The Latin Archbishopric of Corinth is a titular see of the Roman Catholic Church. It dates to 1210, when a Catholic archbishop was installed on the Orthodox Metropolis of Corinth, in Southern Greece, in the aftermath of the Fourth Crusade. Since the Byzantine reconquest in the early 15th century, and except for a brief period of Venetian rule in 1688–1715, it has been awarded as a titular see. It has been vacant since 2005.
The See of Corinth has a long history, and is held to have been founded by the Apostle Paul. [1] In the Roman and early Byzantine periods, Corinth was the capital and metropolitan see of the province of Achaea (southern Greece). [1] [2] From the early 9th century, however, the primacy of Corinth over the Peloponnese was challenged by the See of Patras, and from the 10th century on the jurisdiction of the See of Corinth was restricted to the eastern Peloponnese and certain of the Ionian Islands. [2]

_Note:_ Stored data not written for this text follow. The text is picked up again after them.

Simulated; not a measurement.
{"formula": "Ba3In2O6", "space_group": "I4/mmm", "property": "point defect", "of": {"defect": "Ba vacancy", "site": ["Ba", "4e", 0, 0, 0.1831]}, "method": {"name": "HSE06 supercell at one k-point, with the atoms held where r²SCAN left them after a search in PBEsol, and corrected for its size", "program": "VASP 6.6.1, with our DFT code for the band gap and the permittivities, and pydefect 0.10.1 for the correction", "known_error": "This sort of defect wasn't checked systematically, but donors' levels deeper than 0.1 eV were 0.3 eV from measured ones on average, and anion vacancies' 0.5 eV; it binds localised holes less deeply than our study in r²SCAN, by up to 2 eV in the widest gaps."}, "notes": ["At a charge of 0 or above, the vacancy's holes can bond the anions around it in many ways. So further starting structures brought those anions together, or moved one towards the empty site. The most promising new structures, if any, were also relaxed in r²SCAN, and count where it finds them clearly lower. A still lower one isn't ruled out.", "The remaining notes are on the crystal's structure and ground state.", "The gap of an oxide of Zn, Cd, In or tetravalent Sn in r²SCAN is often half the real one."], "caution": "Some of these results are doubtful; see the notes after them.", "structure": {"cell": {"a": 4.203, "c": 21.653}, "sites": [["Ba", "2a", 0, 0, 0], ["Ba", "4e", 0, 0, 0.1831], ["In", "4e", 0, 0, 0.3977], ["O", "4e", 0, 0, 0.3016], ["O", "8g", 0, 0.5, 0.084]], "relaxed_in": "r²SCAN", "starting_structure": "a measured one from the Crystallography Open Database"}, "values": {"host_band_gap_eV": 2.1, "stable_charges": null, "transition_levels": [{"charges": "0/-1", "above_valence_band_eV": null, "below_conduction_band_eV": null}, {"charges": "-1/-2", "above_valence_band_eV": null, "below_conduction_band_eV": null}]}, "ground_state": {"method": "r²SCAN", "program": "our DFT code", "energy_above_hull_meV_per_atom": 0, "magnetic_order": "none"}, "notes_on_the_results": {"notes": ["Charges from +2 to −2 were calculated, in a supercell of 99 atoms whose images lie 12.6 Å apart. There, at one mean-value k-point, away from Γ, VASP relaxed 27 defect structures with PBEsol, and then, with r²SCAN, the best at each charge that the defect held. A relaxation stops, often at its first step in the second functional, once it is predicted to gain under 4 meV more in the first or 8 meV in the second, and that gain is counted. One that runs out of steps may have up to 50 meV left. The size correction (after Kumagai and Oba) uses a static permittivity of 17 to 25 by axis. Of two sites it is on the one that is lowest at a charge of −2, by 0.75 eV in PBEsol. Its other charges were started only there, and on another site its levels may differ.", "VASP then ran HSE06 on two of the defect's structures and on the perfect cell, with the atoms held. Those are the states that were stable in r²SCAN or might become so, and the hybrid hasn't tested any other charge. The valence-band top is the perfect cell's highest level, moved by r²SCAN's step from its k-point to the true top, and the gap of 2.1 eV is HSE06's by our DFT code.", "As the Fermi level rises through the gap, the defect's charge seems to go from 0 to −1, then −2. (0/−1) isn't settled: at a charge of 0, a further hole may well be held like the one before it, but this method can't show by how much. (−1/−2) isn't settled: at a charge of −1, the study in r²SCAN, with self-interaction taken out, traps its hole, and the hybrid binds it less than that study does, and by under 0.6 eV if at all, on a structure from that study. It isn't known whether the defect can turn positive.", "Counting from the valence-band top, the study from r²SCAN's energies, in the same gap, has (0/−1) not settled; (−1/−2) at 0.60 eV. That study's energy at a charge of −1 isn't plain r²SCAN's, whose self-interaction tends to spread a carrier. The trapped hole's energy is taken from its orbital, as calculated in the same structure without that carrier.", "At a charge of −2, its 9 nearest O (at first 2.57 to 3.00 Å away) move about 0.2 Å outwards.", "With self-interaction taken out, the study in r²SCAN traps a hole 0.60 eV from the valence-band top, at a charge of −1. Methods can differ by half an eV or more on such a carrier, even on one structure.", "These further numbers aren't settled. A state at a charge of −1 isn't counted, since a carrier is bound less than in r²SCAN with its self-interaction taken out. If it is counted, then by HSE06's own states, at −1 and −2, (−1/−2) lies 0.22 eV above the valence-band top.", "The study in r²SCAN has these doubts, which the hybrid hasn't tested. With the Fermi level at the valence-band top, In on Ba's site and a distant vacancy of In together cost 1.7 eV less, so there this vacancy may turn into such a pair."]}, "run_times": {"this_property": ["Our DFT code, r²SCAN single point (11 atoms, 64 k-points): 6 s on 4 vCPUs (AMD EPYC).", "Our DFT code, HSE06 single point with band energies (11 atoms, 147 k-points, bands at 2 k-points): 84 s on 16 vCPUs (AMD EPYC).", "Our DFT code, r²SCAN single point with band energies (11 atoms, 147 k-points, bands at 4 k-points): 22 s on 4 vCPUs (Intel Xeon).", "Our DFT code, r²SCAN DFPT Γ-point phonons, permittivity and Born charges with their ground state (11 atoms, 100 k-points, further k-points of its own for the field's response): 35 s on 16 vCPUs (AMD EPYC).", "pydefect, finite-size charge corrections, 32 runs: 2 to 6 s each on 4 vCPUs, summing to 75 s.", "Its runs, timed or not, include those on the perfect crystal, and the semilocal search for the defect's structures."]}}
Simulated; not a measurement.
{"formula": "BaMgPd", "space_group": "P4/nmm", "property": "optical response and colour of a metal", "method": {"name": "r²SCAN", "program": "dft", "known_error": "In our tests on 21 metals, its reflectance near 633 nm missed the measured one by 4 percentage points in the median, but by 19 to 28 in copper, TiN and AuAl₂, and in an earlier test by 38 in VN."}, "notes": ["The spectrum is that of independent particles, without local fields or spin–orbit coupling. The free electrons' damping isn't calculated, but taken as 0.1 eV. The transitions between bands are smeared by 0.1 eV, and their lifetimes, which would smooth peaks and dips, are left out.", "A reflectance is a flat surface's at normal incidence, and the colour is that of its mirror reflection in daylight. They and ε are means over polarisations. The film is free-standing and has that mean ε, and the sunlight is AM1.5G. The sphere is far smaller than the wavelength, and a value for a range is a mean over photon energy. The dip is the lowest clear local minimum from 390 to 750 nm, and its place is only rough.", "The lowest plasmon is taken as the first energy at which ε₁ rises through zero with an ε₂ under 2, or under 5 if that zero is sharp. The strongest peak of energy loss can lie far higher."], "structure": {"origin_choice": 2, "cell": {"a": 4.456, "c": 8.616}, "sites": [["Ba", "2c", 0.25, 0.25, 0.3313], ["Mg", "2a", 0.75, 0.25, 0], ["Pd", "2c", 0.25, 0.25, 0.8118]], "relaxed_in": "r²SCAN", "starting_structure": "a calculated one from the Open Quantum Materials Database"}, "values": {"unscreened_plasma_energy_of_free_electrons_eV": 3.23, "least_unscreened_plasma_energy_over_polarisations_eV": 2.34, "polarisation_of_plasmon_and_onset": "across c", "lowest_plasmon_eV": 7.23, "interband_onset_eV": null, "reflectance_percent": {"450 nm": 54, "550 nm": 50, "633 nm": 56, "650 nm": 59}, "permittivity_at_633_nm": {"ε1": -5.3, "ε2": 10}, "dip_in_reflectance": {"wavelength_nm": 570, "reflectance_percent": 50}, "interband_ε2": {"0.5 eV": 55, "0.75 eV": 40, "1 eV": 37, "1.25 eV": 28, "1.5 eV": 19, "2 eV": 10, "3 eV": 7.4, "5 eV": 2.0}, "plasmonic_quality_−ε1/ε2_at_633_nm": 0.51, "colour_CIELAB": {"L*": 77, "a*": 4, "b*": -3, "C*": 5}, "sunlight_absorbed_by_an_opaque_piece_percent": 39, "daylight_through_a_10_nm_film_percent": 37, "width_of_hyperbolic_range_eV": 0.0, "absorption_of_a_small_sphere_in_water_um2_per_um3": {"400 to 700 nm": 26, "700 to 1350 nm": 5.8}, "mean_interband_ε2_from_800_to_2500_nm": 35}, "ground_state": {"method": "r²SCAN", "program": "dft", "energy_above_hull_meV_per_atom": 6, "magnetic_order": "none"}, "notes_on_the_results": {"notes": ["The free electrons' plasma energy is 3.23 eV (3.6 across c and 2.3 along c). The plasmon is given for light polarised across c, where the crystal conducts best. With the transitions between bands, the lowest plasmon lies at 7.23 eV, where that polarisation's ε₁ rises through zero and ε₂, with the free electrons' part, is 1.4. By axis, the lowest plasmons are: 7.23 eV across c and 6.58 eV (a zero at 0.32 eV is too damped) along c.", "For light polarised across c, the ε₂ of the transitions between bands is already over 1 at 0.3 eV, the lowest energy that is looked at, so no onset is given. A clear window, in which it stays under 1 just above the plasmon, is looked for only where the plasmon lies under 5 eV.", "Between 0.5 and 5 eV, a small sphere of it in water absorbs with its most prominent peak at 4.80 eV, where its cross-section for each volume is 182 μm² per μm³ and ε is −2.4 + 2.1i for the polarisation that absorbs most. The sphere's plasmon needs ε₁ near −3.5 and a small ε₂.", "From 0.33 eV to 1.11 eV, ε₁ is negative for one polarisation and positive for another, and that is the widest of several such stretches. But to count as hyperbolic it has to be larger in size than ε₂ in both, and no such range is 0.05 eV wide. Within that stretch it comes nearest at 0.48 eV, where ε is −37 + 75i across c and 18 + 45i along c."]}, "run_times": {"this_property": ["r²SCAN single point with independent-particle optics (6 atoms, 384 k-points, 67 empty bands): 17 min on 4 vCPUs (AMD EPYC)."]}}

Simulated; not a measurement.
{"formula": "Zr3(AsO4)4(O2)2", "space_group": "P-1", "property": "effective masses", "method": {"name": "r²SCAN without spin–orbit coupling or phonons, as the bare bands' conductivity masses, averaged over each edge's carriers at 300 K", "program": "The DFT code and BoltzTraP2 26.3.1"}, "notes": ["A carrier's mass is the harmonic mean over directions.", "The distance to the next band is the least at one k-point, among the states within 0.1 eV of the edge.", "The moments are held in their order, which a real crystal may have lost at 300 K. Another order, even of nearly the same energy, can halve or double a heavy mass.", "Values are capped at 50 mₑ. A heavier mass is only rough, and the interpolation's noise can make it far too light.", "Coordinates of k are in the reciprocal axes of the conventional cell.", "The remaining notes are on the crystal's structure and ground state.", "Where the moments lie on non-metals, the gap in r²SCAN can be far narrower than a hybrid functional's.", "r²SCAN can choose the wrong magnetic order, or give one to a crystal that really has none."], "caution": "Some of these results are doubtful; see the notes after them.", "values": {"electron_mass_mₑ": "over 50", "electron_masses_by_direction_mₑ": {"along a": 37, "at 3° from b": "over 50", "at 2° from the normal to the ab plane": "over 50"}, "electron_density_of_states_mass_mₑ": 21, "effective_density_of_conduction_states_at_300_K_per_cm3": 2.3e+21, "conduction_bottom_at": "zone-boundary point k = (0.5, 0, 0)", "distance_to_the_next_conduction_band_of_its_spin_eV": 0.22, "hole_mass_mₑ": 8.5, "hole_masses_by_direction_mₑ": {"at 9° from b": 4.3, "at 21° from the normal to the bc plane": 15, "at 20° from [10−1]": 17}, "hole_density_of_states_mass_mₑ": 9.3, "effective_density_of_valence_states_at_300_K_per_cm3": 7.1e+20, "valence_top_at": "zone-boundary point k = (0.5, −0.5, 0.5)", "distance_to_the_next_valence_band_of_its_spin_eV": 0.0}, "structure": {"cell": {"a": 5.564, "b": 8.879, "c": 9.444, "alpha": 111.51, "beta": 90.56, "gamma": 90.64}, "sites": [["Zr", "1a", 0, 0, 0], ["Zr", "2i", 0.2748, 0.7251, 0.4235], ["As", "2i", 0.2065, 0.3115, 0.3444], ["As", "2i", 0.2393, 0.1339, 0.7073], ["O", "2i", 0.0236, 0.2626, 0.704], ["O", "2i", 0.0712, 0.6738, 0.5866], ["O", "2i", 0.182, 0.0812, 0.8601], ["O", "2i", 0.1955, 0.1546, 0.1732], ["O", "2i", 0.2363, 0.9674, 0.5506], ["O", "2i", 0.2647, 0.6471, 0.9335], ["O", "2i", 0.2856, 0.79, 0.96], ["O", "2i", 0.2869, 0.4754, 0.3074], ["O", "2i", 0.4101, 0.2716, 0.4557], ["O", "2i", 0.4905, 0.7742, 0.2637]], "relaxed_in": "r²SCAN", "starting_structure": "a calculated one from the Alexandria database"}, "ground_state": {"method": "r²SCAN", "program": "dft", "energy_above_hull_meV_per_atom": 74, "magnetic_order": "antiferromagnetic"}, "notes_on_the_results": {"notes": ["The conduction band comes within 0.02 eV of its bottom at the zone-boundary point k = (0.5, −0.5, 0.5) too.", "Electrons, whose edge lies at the zone-boundary point k = (0.5, 0, 0): 36.6 mₑ along a, 1200 at 3° from b and 8100 at 2° from the normal to the ab plane, with a harmonic mean of 110. Their band comes within 0.02 eV of that edge at the zone-boundary point k = (0.5, −0.5, 0.5), where the gap counts as direct. Their density-of-states mass, with all bands and valleys, is 20.6 mₑ. At the edge's own wavevector, the next band of its spin lies 0.30 eV higher. Among the states within 0.1 eV of the edge, that vertical distance falls to about 0.22 eV.", "The gap of these bands, 1.64 eV, is well under HSE06's, 3.15, so their edges may be other states than the real ones, or have other shapes."], "on_the_method": {"known_error": "We have no test on magnets or on bands as narrow as its electrons' and holes', whose masses depend strongly on the functional, and whose real carriers often hop as small polarons."}}, "run_times": {"this_property": ["r²SCAN single point with band energies, 6 runs (27 atoms, 96 k-points, spin-polarised): from 51 s (bands at 1 k-point) to 4.5 min (bands at 320 k-points) on 16 vCPUs, summing to 15 min.", "BoltzTraP2, band interpolation and Boltzmann transport (27 atoms, 20 bands, 376 irreducible k-points): 9 s on 4 vCPUs (AMD EPYC).", "Together these used 3.9 vCPU-hours."]}}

In 1203/4, the city fell to the lord of the Argolid, Leo Sgouros, who used the weakness of the Byzantine government and the turmoil of the Fourth Crusade to carve out for himself a practically independent state in southern and central Greece. [3] Sgouros' ambitions to create a state of his own were checked by the onslaught of the victorious Crusaders, who captured Corinth in 1210 after a long siege. [4] [5]
The Crusaders established a Roman Catholic ("Latin") Archbishopric to replace the Greek Orthodox see, covering the same territory: the seven suffragan sees of Cephalonia, Zakynthos, Damala, Lacedaemon/Monemvasia, Argos, Helos and Zemena. [6] In reality, Monemvasia and Helos were not to come under Latin control until thirty years later, and the Latin clergy had difficulty imposing itself on the rural Greek population and priesthood. As a result, the sees of Damala, Helos and Zemena seem to have never been occupied, [7] and Zemena and one half of Damala came to form part of the diocese of Corinth itself. [8] Along with its rival, the Latin Archbishop of Patras, the Archbishop of Corinth ranked as one of the two senior ecclesiastic barons in the Principality of Achaea, with eight knight's fiefs attached to him (and four each for the suffragan bishops of Argos and Lacedaemon). [9] Nevertheless, despite its ancestry and prestige, Corinth was rapidly eclipsed by Patras during the period of Frankish rule. [10]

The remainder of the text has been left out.